## Text provided:
-=-=-

From 62a8c218839e0c1ce5410a41f712037b66c5df4c Mon Sep 17 00:00:00 2001
From: Joris Van den Bossche <jorisvandenbossche@gmail.com>
Date: Thu, 4 Sep 2025 17:01:00 +0200
Subject: [PATCH 1/5] REGR: fix string contains/match methods with compiled
 regex with flags

---
 pandas/core/arrays/_arrow_string_mixins.py | 10 +--
 pandas/core/arrays/string_arrow.py         | 52 +++++++++++++-
 pandas/core/strings/object_array.py        |  6 +-
 pandas/tests/strings/test_find_replace.py  | 83 +++++++++++++++++++---
 4 files changed, 128 insertions(+), 23 deletions(-)

diff --git a/pandas/core/arrays/_arrow_string_mixins.py b/pandas/core/arrays/_arrow_string_mixins.py
index 55eddb8045ca6..d80b097066c27 100644
--- a/pandas/core/arrays/_arrow_string_mixins.py
+++ b/pandas/core/arrays/_arrow_string_mixins.py
@@ -316,10 +316,7 @@ def _str_match(
         flags: int = 0,
         na: Scalar | lib.NoDefault = lib.no_default,
     ):
-        if isinstance(pat, re.Pattern):
-            # GH#61952
-            pat = pat.pattern
-        if isinstance(pat, str) and not pat.startswith("^"):
+        if not pat.startswith("^"):
             pat = f"^{pat}"

-=-=-

## What is expected:
Answer these questions about the patch:
(a) What date and time are given for the patch?
(b) How many insertions and deletions does the patch's file summary report?
(c) What issue reference appears in the comment that the patch removes from _arrow_string_mixins.py?

## Dataset section:
-=-=-

-14.83], [-5.175, 6.44, -14.813], [0.232, 5.714, -14.758], [-10.413, 7.02, -14.979], [-6.636, 4.387, -14.787], [-2.454, 6.008, -14.701], [-1.202, 3.667, -14.696], [2.822, 5.34, -14.514], [-1.134, 8.162, -14.418], [-2.821, 1.732, -14.422], [-9.235, 4.735, -14.245], [-4.002, 4.065, -14.46], [-7.564, 11.168, -14.297], [-6.395, 8.816, -14.132], [1.422, 3.283, -14.191], [-4.249, 5.958, -12.267], [-8.75, 6.254, -12.15], [-8.598, 12.211, -12.084], [-6.439, 7.54, -11.765], [-2.151, 7.622, -11.838], [-10.892, 7.858, -11.84], [-2.144, 1.494, -11.741], [0.001, 6.368, -11.24], [-8.69, 4.651, -9.88], [-4.334, 4.614, -9.861], [-8.597, 10.727, -9.805], [-6.462, 9.178, -9.683], [-6.53, 3.147, -9.725], [-2.244, 3.064, -9.626], [-0.008, 4.471, -9.55], [-10.716, 9.192, -9.614], [-8.631, 6.07, -7.622], [-8.625, 12.207, -7.603], [-4.326, 6.094, -7.621], [-2.188, 7.679, -7.589], [-6.482, 7.629, -7.553], [-2.164, 1.495, -7.524], [-10.78, 7.615, -7.526], [-0.036, 6.15, -7.512], [-8.647, 4.586, -5.405], [-4.324, 4.586, -5.405], [-8.647, 10.701, -5.405], [0.0, 4.586, -5.405], [-6.486, 9.172, -5.405], [-6.486, 3.057, -5.405], [2.162, 3.057, -5.405], [-2.162, 3.057, -5.405], [-6.486, 7.643, -3.243], [-2.162, 7.643, -3.243], [-10.809, 7.643, -3.243], [-2.162, 1.529, -3.243], [-8.647, 6.115, -3.243], [-4.324, 6.115, -3.243], [-12.971, 6.115, -3.243], [0.0, 6.115, -3.243], [-8.647, 4.586, -1.081], [-4.324, 4.586, -1.081], [-8.647, 10.701, -1.081], [0.0, 4.586, -1.081], [-6.486, 9.172, -1.081], [-6.486, 3.057, -1.081], [-10.809, 9.172, -1.081], [-2.162, 3.057, -1.081], [-6.486, 7.643, 1.081], [-2.162, 7.643, 1.081], [-10.809, 7.643, 1.081], [-2.162, 1.529, 1.081], [-8.647, 6.115, 1.081], [-4.324, 6.115, 1.081], [-12.971, 6.115, 1.081], [0.0, 6.115, 1.081], [-8.647, 4.586, 3.243], [-4.324, 4.586, 3.243], [-8.647, 10.701, 3.243], [0.0, 4.586, 3.243], [-6.486, 9.172, 3.243], [-6.486, 3.057, 3.243], [-10.809, 9.172, 3.243], [-2.162, 3.057, 3.243], [-6.486, 7.643, 5.405], [-2.162, 7.643, 5.405], [-10.809, 7.643, 5.405], [-2.162, 1.529, 5.405], [-8.647, 6.115, 5.405], [-4.324, 6.115, 5.405], [-12.971, 6.115, 5.405], [0.0, 6.115, 5.405], [-6.524, 9.201, 7.52], [-8.651, 4.551, 7.534], [-4.298, 4.551, 7.535], [0.005, 4.57, 7.562], [-8.675, 10.736, 7.6], [-10.81, 9.142, 7.634], [-2.143, 9.139, 7.615], [-2.144, 3.003, 7.636], [-4.241, 6.111, 9.639], [-6.5, 7.514, 9.559], [-8.738, 6.108, 9.65], [-0.048, 0.081, 9.751], [0.03, 6.106, 9.705], [-2.116, 7.648, 9.818], [-10.823, 7.668, 9.887], [-2.205, 1.592, 9.904], [-6.491, 9.415, 11.242], [-8.637, 4.527, 11.766], [-4.422, 4.789, 11.881], [-8.631, 10.669, 11.875], [0.036, 4.491, 11.809], [-2.121, 9.141, 12.082], [-2.275, 3.203, 12.19], [-10.75, 9.034, 12.295], [-5.053, 6.341, 14.272], [0.078, 5.775, 14.178], [-1.075, 8.113, 14.323], [-2.756, 1.696, 14.318], [-10.477, 7.131, 14.46], [-9.308, 4.809, 14.434], [-7.604, 11.223, 14.466], [-3.664, 8.4, 14.55], [-7.697, 6.729, 14.828], [-8.927, 9.063, 14.735], [-0.136, 1.327, 14.819], [-3.938, 3.968, 15.041], [-6.252, 8.799, 14.876], [-1.297, 3.703, 14.927], [1.322, 3.387, 14.859], [-6.53, 4.388, 14.9], [-2.433, 6.061, 14.984], [2.635, 5.505, 14.876], [-9.16, 6.16, 17.113], [-8.877, 10.601, 16.898], [-5.36, 3.466, 17.261], [0.184, 7.213, 16.932], [-3.73, 9.902, 16.899], [-0.004, 2.779, 17.152], [-2.478, 7.57, 17.209], [-1.209, 5.177, 17.32], [-11.774, 6.504, 17.172], [-10.326, 8.547, 17.19], [-5.1, 7.875, 17.357], [-3.938, 5.534, 17.174], [-7.701, 8.2, 17.233], [-2.68, 3.112, 17.269], [-6.555, 5.812, 17.316], [-1.479, 0.751, 17.265], [1.392, 4.846, 17.175], [-6.304, 10.27, 17.305], [-10.439, 7.085, 19.553], [-6.615, 4.363, 19.702], [-2.778, 1.656, 19.588], [-7.574, 11.18, 19.611], [-3.732, 8.459, 19.664], [0.1, 5.752, 19.613], [-9.022, 9.166, 19.526], [-5.176, 6.401, 19.634], [-1.329, 3.706, 19.62], [-0.102, 1.308, 19.539], [-9.226, 4.704, 19.522], [-1.096, 8.112, 19.538], [2.772, 5.39, 19.538], [-6.39, 8.805, 19.667], [-2.545, 6.074, 19.544], [1.319, 3.362, 19.541], [-7.819, 6.764, 19.6], [-3.974, 4.032, 19.632], [-11.682, 6.444, 21.984], [-3.52, 9.856, 22.058], [0.313, 7.14, 21.935], [-8.812, 10.524, 21.982], [-4.938, 7.798, 22.047], [-1.08, 5.084, 22.138], [-10.24, 8.483, 22.066], [-6.383, 5.768, 22.043], [-2.552, 3.072, 21.954], [2.981, 6.774, 21.99], [-6.16, 10.186, 21.982], [-2.292, 7.468, 21.98], [1.512, 4.747, 21.913], [-7.607, 8.131, 22.009], [-3.741, 5.439, 21.992], [0.086, 2.725, 21.903], [-9.051, 6.123, 21.892], [-5.178, 3.409, 22.112]]}}], "notes_on_the_results": {"notes": ["in cell 3 the thin contact has sheared, changed its structure or lost its order, as most atoms in its middle have left its crystal's sites, and the interface energy includes what that gained", "the learned potential has this contact's own cell up to 12% from r²SCAN's, so its choice of cells, and the strain energy that the interface energy rests on, are less sure", "the calculated gap is 0.2 to 0.4 eV narrower than the measured one"]}, "run_times": ["structure search with the learned potential PET-MAD, 3 runs (204 to 228 atoms): 1,294 to 1,697 s each on 16 vCPUs (AMD EPYC).", "r²SCAN relaxation in our DFT code, 3 runs (204 to 228 atoms): 299 to 775 s each on 60 vCPUs (AMD EPYC).", "r²SCAN single point in our DFT code (228 atoms): 836 s on 60 vCPUs (AMD EPYC).", "r²SCAN single point in our DFT code, 2 runs (204 atoms): 148 to 163 s each on 60 vCPUs (AMD EPYC)."]}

-=-=-

## Output of the exercise:
(a) Thu, 4 Sep 2025 17:01:00 +0200
(b) 128 insertions and 23 deletions
(c) GH#61952